Corporate Social Responsibility is Topic of UConn’s ‘Thought Leadership’ Breakfast on April 26

Executive Breakfast: Global Corporate Social Responsibility | Apr. 26, 2016

“Global Corporate Social Responsibility: What Every Manager Should Know,” is the subject of the University of Connecticut School of Business’ third Spring 2016 Thought Leadership Breakfast Seminar.

The April 26 program will be held at the Graduate Business Learning Center, 100 Constitution Plaza in Hartford. The event begins with breakfast and networking from 7:30 to 8 a.m., followed by the presentation and questions from 8 to 8:45 a.m. The program is free, but registration is limited. For more information or to register, please call Amanda Spada at 860-486-5498 or email

Corporate managers must, increasingly, account for a broad range of global social factors in their operations, including environmental sustainability, human rights, labor practices and corruption avoidance. These corporate social responsibility mandates and principles have an impact on all companies in every industry.

In this seminar, Stephen Park, professor of business law, and Caroline Kaeb, professor of business law and human rights, will show managers how to identify global CSR issues in their businesses, minimize CSR-related risk and use CSR for competitive advantage.

Park earned his bachelor’s degree in ethics, politics and economics at Yale; a master’s degree in international affairs at Tufts; and his law degree from Harvard. He an award-winning scholar, whose research has been widely published. He co-directs the Corporate and Regulatory Compliance Graduate Certificate Program at UConn and is a staff editor for the American Business Law Journal.

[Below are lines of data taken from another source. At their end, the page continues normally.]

We used a machine-learned model to estimate what the named method would give for every value below; these are not calculations or measurements. Some random noise has been added.

For the dopant-decorated vacancy B3SbV in diamond cubic Si (Fd-3m), estimated HSE06 gives the total binding energy (energy released on assembling the neutral cluster from isolated neutral defects) as 4.1 eV.
Estimated HSE06 | diamond-cubic Ge containing an interstitial zinc atom attached to a complex of one vacancy and one Mg on adjoining lattice sites (remark: all defects neutral) | binding energy of the added interstitial | about 3.18 eV
With the estimated r2SCAN+rVV10 functional, the film-substrate work of separation (including relaxation, with the impurity remaining on the surface where it is more stable) for Ag (111) on rutile-type OsO₂ (101) with aluminum at a coverage of 0.38 ML trapped beneath the film (remark: this method has passed no lab check, and failed one on pairs that react) works out to about 1.42 J m-2.
Q: What is the estimated HSE06 binding energy of the complex (energy released on pairing) for neutral defects for the sulfur–sulfur complex (S_O–S_i) in monoclinic Ga2O3? A: -0.1 eV.
The entry for the (Ni_Ge–Te_Ge) defect complex in diamond-cubic Ge records the estimated HSE06 pairing energy (neutral defects, > 0 is attractive) as 1.9 eV.
The estimated HSE06 value of the association energy (neutral defects, isolated defects minus complex) for La on W's site next to Sc on W's site in 2H-WS2 (P63/mmc) is about 0.68 eV.
At the estimated HSE06 level, the complex binding energy (positive = bound) for neutral pair from neutral constituents for substitutional scandium paired with the nitrogen interstitial in Si is 2.2 eV.
We consider an overlayer of Cu (111) on Ti-terminated 211 MAX-type Ti₂SC (0001) with chlorine at a coverage of 2/3 ML at the buried interface (remark: this method has passed no lab check, and failed one on pairs that react), for which the estimated r2SCAN+rVV10 relaxed work of separation (cost per unit area of detaching the film, with the impurity on the more favourable face) is about 0.8 J m-2.
Evaluating the interfacial segregation energy for gallium on the Ge sublattice at the buried interface of In-covered Ge (111) (remark: an idealized interface) with estimated r2SCAN gives about -0.08 eV.
Method: estimated HSE06; property: binding energy of the complex (neutral pair from neutral constituents, positive if bound); structure: a pair made of a vacant oxygen site and manganese on the tin site in rutile SnO$_{2}$ (No. 136); value: 2.1 eV.
The pair binding energy (energy cost of separating the pair) for neutral defects for C_i–Na_Al in θ-Al2O3 (C2/m, No. 12), according to estimated HSE06, is 4.4 eV.
The estimated r2SCAN data give the best-site segregation energy (interface minus semiconductor interior) for the NiB/Si (110) interface with substitutional zinc on the Si site (remark: an idealized interface) as -1.90 eV.
Estimated binding energy (positive if they attract) (between neutral defects) for the vacancy–Be complex (VO–BeZr) in monoclinic zirconium(IV) oxide (estimated HSE06): 6.1 eV.
Within the estimated HSE06 approximation, the E_bind (isolated defects minus complex) for neutral defects for the Cd_Si–Ta_Ge pair in zincblende SiGe (an ordered alloy) takes the value 0.75 eV.
The short answer is that the estimated r2SCAN segregation energy (negative when the best interface site is more stable than a site inside the semiconductor) for the vanadium interstitial at the interface of NiAl on Ge (110) (remark: an idealized interface) is -2.6 eV.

Kaeb holds a joint appointment with the School of Business and the UConn Human Rights Institute. Her research focuses on the intersection between business and human rights and related questions of corporate responsibility, social impact and regulatory mandates. She is particularly interested in corporate compliance as a function of law and morality and the underlying questions about the nature of the firm, corporate personality and corporate moral agency through a human rights lens. She received her Ph.D. in international studies from the University of Trento, Italy, and is a founding member and co-facilitator of the Working Group on Business and Human Rights with the U.N. Global Compact’s Principles for Responsible Management Education.